Finally, the role of Theodor Haering is not at all insignificant for the perception of the city museum’s depot. After his death in 1964 Haering willed his former residence to the city of Tübingen, although this is of no consequence to the inventory itself. Due to his open commitment to the National Socialists’ politics, Theodor Haering, who was a professor of philosophy at the University of Tübingen, was and still is a controversial figure. Haering was awarded the title »honorary citizen of Tübingen« and the building in which since 1967 the depot of the Stadtmuseum is located, was named »Theodor-Haering-Haus.« These matters have been discussed by Tübingen politicians again and again. They will likely remain a controversial topic in the near future.6
Archiving the Archives
Besides the reflexion of all these factors which define a museum respectively, a collection, and its perception, it is also and above all the process of working with the objects that is the focus of Herbert Stattler’s interest. He is driven by a fascination with the scientific order of things and the methods of its adoption in which in the end it is not so much a question of the objects per se but their handling in the archives. His own meticulous report of different snapshots from the depot of the Stadtmuseum Tübingen and the translation of his measurements into the three-dimensional paper works in a way is also the adaptation of the tedious work of the archivist for whom accuracy and traceability are most critical. It is true that Herbert Stattler records the selected situations in the archives up to the smallest detail and with an immense expenditure of time (although they are only snapshots) but it is not without a sense of humour.
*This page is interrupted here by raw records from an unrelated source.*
| 48.7 | A | 0.0101 | 0.157 | 1.55 | 1.54 | 0.43 | 14.2 | Br 46%, Au 35%, Rb 17% |
| 49.9 | A | 0.0200 | 0.188 | 2.22 | 2.55 | 0.34 | 22.4 | Br 42%, Rb 33%, Au 24% |
| 50.5 | A | 0.0024 | 0.427 | 3.10 | 2.79 | 0.71 | 24.0 | Br 44%, Rb 36%, Au 17% |
| 53.4 | A | 0.0010 | 0.281 | 2.01 | 2.07 | 0.72 | 16.0 | Br 59%, Rb 24%, Au 16% |
| 54.5 | A | 0.0023 | 0.202 | 1.52 | 1.52 | 0.67 | 11.3 | Br 42%, Rb 36%, Au 20% |
| 56.1 | A | 0.0183 | 0.235 | 2.47 | 2.82 | 0.40 | 19.9 | Br 37%, Rb 30%, Au 30% |
| 57.1 | A | 0.0174 | 0.224 | 2.35 | 2.08 | 0.40 | 14.1 | Br 44%, Rb 35%, Au 18% |
| 57.7 | A | 0.0175 | 0.232 | 2.41 | 2.29 | 0.41 | 15.3 | Rb 49%, Br 35% |
| 59.0 | A | 0.0002 | 0.125 | 0.888 | 1.30 | 0.74 | 8.4 | Br 55%, Rb 22%, Au 21% |
| 61.8 | A | 0.0089 | 0.412 | 3.29 | 4.93 | 0.60 | 29.0 | Br 62%, Rb 19%, Au 17% |
| 62.3 | A | 0.0329 | 0.698 | 6.36 | 4.72 | 0.49 | 27.3 | Br 70%, Rb 22% |
| 64.2 | A | 0.0928 | 0.323 | 6.43 | 6.27 | 0.18 | 34.3 | Br 51%, Au 27%, Rb 21% |
| 65.4 | A | 0.0005 | 0.340 | 2.40 | 2.08 | 0.74 | 11.0 | Br 56%, Rb 24%, Au 18% |
| 66.5 | A | 0.0007 | 0.433 | 3.06 | 3.16 | 0.74 | 16.2 | Br 45%, Rb 38%, Au 16% |
| 68.6 | A | 0.0339 | 0.830 | 7.33 | 7.29 | 0.51 | 35.3 | Br 42%, Au 31%, Rb 27% |
| 70.2 | A | 0.0038 | 0.152 | 1.24 | 1.21 | 0.59 | 5.6 | Br 59%, Rb 23% |
| 71.8 | A | 0.0003 | 0.0952 | 0.680 | 0.781 | 0.72 | 3.5 | Br 76%, Rb 19% |
| 73.0 | A | 0.0124 | 0.0816 | 1.13 | 0.977 | 0.28 | 4.2 | Br 66%, Rb 30% |
| 75.8 | A | 0.0111 | 0.204 | 1.93 | 1.89 | 0.46 | 7.6 | Br 63%, Rb 31% |
| 76.9 | A | 0.0192 | 0.715 | 5.87 | 5.73 | 0.58 | 22.4 | Br 79% |
| 78.1 | A | 0.0029 | 0.0483 | 0.468 | 0.613 | 0.45 | 2.3 | Br 69%, Rb 19% |
| 79.8 | A | 0.0026 | 0.0401 | 0.399 | 0.620 | 0.43 | 2.3 | Br 66%, Rb 23% |
| 82.5 | A | 0.0157 | 0.540 | 4.48 | 3.34 | 0.57 | 11.5 | Br 68%, Rb 24% |
| 83.7 | A | 0 | 0.124 | 0.868 | 1.51 | 0.75 | 5.1 | Br 72%, Rb 21% |
| 85.4 | A | 0.0253 | 0.0822 | 1.71 | 1.84 | 0.17 | 5.9 | Br 73%, Mg 18% |
| 86.5 | A | 0.0100 | 0.0832 | 1.03 | 1.03 | 0.32 | 3.2 | Br 68%, Rb 25% |
| 88.6 | A | 0.0048 | 0.130 | 1.13 | 1.17 | 0.53 | 3.5 | Br 67%, Rb 27% |
| 88.9 | A | 0.0348 | 0.0977 | 2.25 | 2.11 | 0.15 | 6.3 | Br 61%, Rb 36% |
| 91.4 | A | 0.0010 | 0.205 | 1.48 | 1.53 | 0.71 | 4.4 | Br 73%, Rb 22% |
| 93.9 | A | 0.0527 | 0.375 | 5.00 | 4.99 | 0.29 | 13.6 | Br 52%, Rb 38% |
| 94.8 | A | 0.0046 | 0.134 | 1.14 | 1.27 | 0.54 | 3.4 | Br 61%, Au 18%, Rb 18% |
| 96.0 | A | 0.0001 | 0.0850 | 0.598 | 1.20 | 0.74 | 3.1 | Br 58%, Au 30% |
| 96.4 | A | 0.0006 | 0.278 | 1.98 | 1.34 | 0.73 | 3.5 | Br 53%, Au 28%, Rb 16% |
| 100.6 | A | 0.0345 | 0.287 | 3.57 | 3.37 | 0.32 | 8.1 | Br 80% |
| 101.8 | A | 0.0009 | 0.0626 | 0.479 | 0.801 | 0.65 | 1.9 | Br 72% |
| 103.1 | A | 0.0002 | 0.0663 | 0.475 | 0.926 | 0.72 | 2.1 | Br 71% |
| 104.6 | A | 0.0087 | 0.150 | 1.44 | 1.13 | 0.45 | 2.5 | Br 83% |
| 104.9 | A | 0.0194 | 0.0991 | 1.57 | 1.16 | 0.23 | 2.6 | Br 90% |
| 106.8 | A | 0.0011 | 0.192 | 1.40 | 1.51 | 0.70 | 3.3 | Br 80%, Mg 16% |
| 109.7 | A | 0.0033 | 0.0632 | 0.590 | 0.702 | 0.47 | 1.4 | Br 81% |
| 113.3 | A | 0.0002 | 0.199 | 1.40 | 1.27 | 0.74 | 2.5 | Br 95% |
| 115.0 | A | 0.0021 | 0.0814 | 0.662 | 0.753 | 0.58 | 1.4 | Br 95% |
| 118.6 | A | 0.0173 | 0.0612 | 1.21 | 1.18 | 0.18 | 2.1 | Br 85% |
| 120.5 | A | 0.0332 | 0.118 | 2.32 | 2.33 | 0.18 | 4.1 | Br 85% |
| 124.9 | A | 0.0001 | 0.0865 | 0.608 | 0.615 | 0.74 | 1.0 | Br 81% |
| 139.4 | A | 0.299 | 0.235 | 15.1 | 16.1 | 0.05 | 21.7 | Br 89% |
| 140.4 | A | 0.175 | 0.0840 | 8.45 | 7.48 | 0.03 | 10.0 | Br 94% |
| 147.2 | A | 0.0020 | 0.1000 | 0.788 | 0.793 | 0.61 | 1.0 | Br 96% |
| 154.1 | A | 0.121 | 0.182 | 6.72 | 6.72 | 0.09 | 7.6 | Br 91%; stretches Mg–Br |
| 161.8 | A | 0.0184 | 0.0326 | 1.06 | 5.23 | 0.10 | 5.5 | Mg 58%, Br 42%; stretches Mg–Br |
| 164.2 | A | 0.116 | 0.153 | 6.29 | 7.61 | 0.08 | 7.8 | Br 55%, Mg 45%; stretches Mg–Br |
| 169.1 | A | 0.705 | 1.12 | 39.5 | 34.2 | 0.09 | 33.1 | Br 91%; stretches Au–Br |
| 185.6 | A | 1.28 | 9.90 | 127 | 121 | 0.31 | 100.0 | Br 99%; stretches Au–Br |
| 191.9 | A | 2.54 | 1.43 | 124 | 122 | 0.04 | 96.0 | Br 98%; stretches Au–Br |
| 195.3 | A | 0.0758 | 1.03 | 10.6 | 12.9 | 0.41 | 9.8 | Br 64%, Mg 35%; stretches Mg–Br and Au–Br |
| 197.6 | A | 0.0055 | 1.35 | 9.70 | 7.58 | 0.72 | 5.7 | Br 59%, Mg 40%; stretches Mg–Br |
| 208.3 | A | 0.0001 | 0.0699 | 0.494 | 1.53 | 0.74 | 1.1 | Mg 84%, Br 16%; stretches Mg–Br |
| 219.5 | A | 0 | 0.0662 | 0.464 | 3.86 | 0.75 | 2.4 | Mg 81%, Br 18%; stretches Mg–Br |
| 221.8 | A | 0.417 | 1.04 | 26.0 | 21.1 | 0.14 | 13.1 | Br 61%, Au 36%; stretches Au–Br |
| 230.7 | A | 0.0902 | 0.671 | 8.76 | 7.71 | 0.30 | 4.5 | Br 59%, Au 40%; stretches Au–Br |
| 233.9 | A | 0.123 | 0.166 | 6.71 | 4.82 | 0.08 | 2.7 | Br 62%, Au 36%; stretches Au–Br |
| 234.9 | A | 0.0026 | 0.250 | 1.87 | 3.38 | 0.67 | 1.9 | Br 56%, Au 37%; stretches Au–Br |
| 242.5 | A | 0 | 0.0869 | 0.609 | 1.02 | 0.75 | 0.5 | Mg 84%; stretches Mg–Br |
| 246.6 | A | 0.0002 | 0.278 | 1.96 | 2.47 | 0.74 | 1.3 | Mg 81%, Br 18%; stretches Mg–Br |
| 261.5 | A | 0.0489 | 0.298 | 4.29 | 5.47 | 0.26 | 2.6 | Mg 88%; stretches Mg–Br |
| 263.9 | A | 0.260 | 0.135 | 12.7 | 9.34 | 0.03 | 4.4 | Mg 88%; stretches Mg–Br |
| 270.5 | A | 0.0447 | 0.162 | 3.15 | 3.31 | 0.18 | 1.5 | Mg 92%; stretches Mg–Br |
| 284.9 | A | 0.0524 | 0.196 | 3.73 | 4.14 | 0.19 | 1.7 | Mg 91%; stretches Mg–Br |
| 286.8 | A | 0.0956 | 0.264 | 6.15 | 3.87 | 0.15 | 1.6 | Mg 88%; stretches Mg–Br |

The Raman tensors are static ones, which hold for a laser well below the crystal's electronic transitions. On its k-mesh, r²SCAN+rVV10 gives a gap of 2.44 eV and a smallest direct gap of 2.63 eV. The r²SCAN run for the field gives a gap of 2.51 eV on its own mesh. The laser's 2.33 eV is 0.11 eV below the smallest calculated gap, where the approach to resonance can already strengthen some lines more than others.

These gaps are only a guide to where absorption starts, since semilocal functionals tend to make gaps too small, a k-mesh can miss the band edges, and excitons are left out. The modes' frequencies and symmetries don't depend on the laser, but the strengths are those of scattering far from resonance, and a spectrum measured with this laser may have different ones.

The strongest Raman mode of polymorph S3 of RbMgAuBr4, at 186 cm⁻¹ (A). Its kinetic energy and motion: Br 99%; stretches Au–Br. The arrows give the atoms' displacements, much enlarged and seen along two edges of the cell. Those under 15% of the largest are left out.

With each line a Lorentzian of 6 cm⁻¹, an assumed width, the spectrum's peaks are as follows, in % of the tallest.

| cm⁻¹ | Height |
| --- | --- |
| 30 | 84.3 |
| 34 | 100.0 |
| 50 | 61.3 |
| 57 | 62.7 |
| 63 | 73.1 |
| 76 | 32.3 |
| 82 | 23.5 |
| 94 | 20.3 |
| 100 | 13.9 |
| 113 | 6.2 |
| 120 | 6.2 |
| 140 | 19.3 |
| 154 | 8.1 |
| 169 | 23.9 |
| 186 | 68.6 |
| 192 | 68.7 |
| 222 | 10.0 |
| 231 | 5.5 |
| 246 | 1.9 |
| 263 | 4.1 |
| 286 | 2.1 |

The Stokes Raman spectrum of a powder of polymorph S3 of RbMgAuBr4, for a laser at 532 nm and 300 K, with resonance left out, with an assumed width of 6 cm⁻¹. The ticks mark every real line that symmetry allows.

## Error bars

The program's bound of 0.296 Å² is 1% of the largest slope, 20.8 Å². An area goes as a slope's square, so the strongest lines' areas are within about 3%, and weak lines' less well.

The error bars are numerical, and rounded up. They leave out the functional's own error, which is usually the larger, and all effects of temperature.

```
Our DFT code, r²SCAN, the Raman tensors by third-order perturbation theory: 28 atoms (P1 at rest), 4×3×2 k-points, 500 eV, 6.3 min on one NVIDIA GB200 GPU
```

## Limits

The polarisability is the static one. Widths are assumed, and overtones and longitudinal lines are left out.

In a very pointed way he implicitly raises the question of the relation between the meaning of the objects in the archives and the time and effort that are necessary to inventory and archive them.
The result of his artistic research work is an archive of the archives en miniature in which every drawing and sketch and every single paper object, like distillates, represents the characteristics of this depot from a very personal point of view.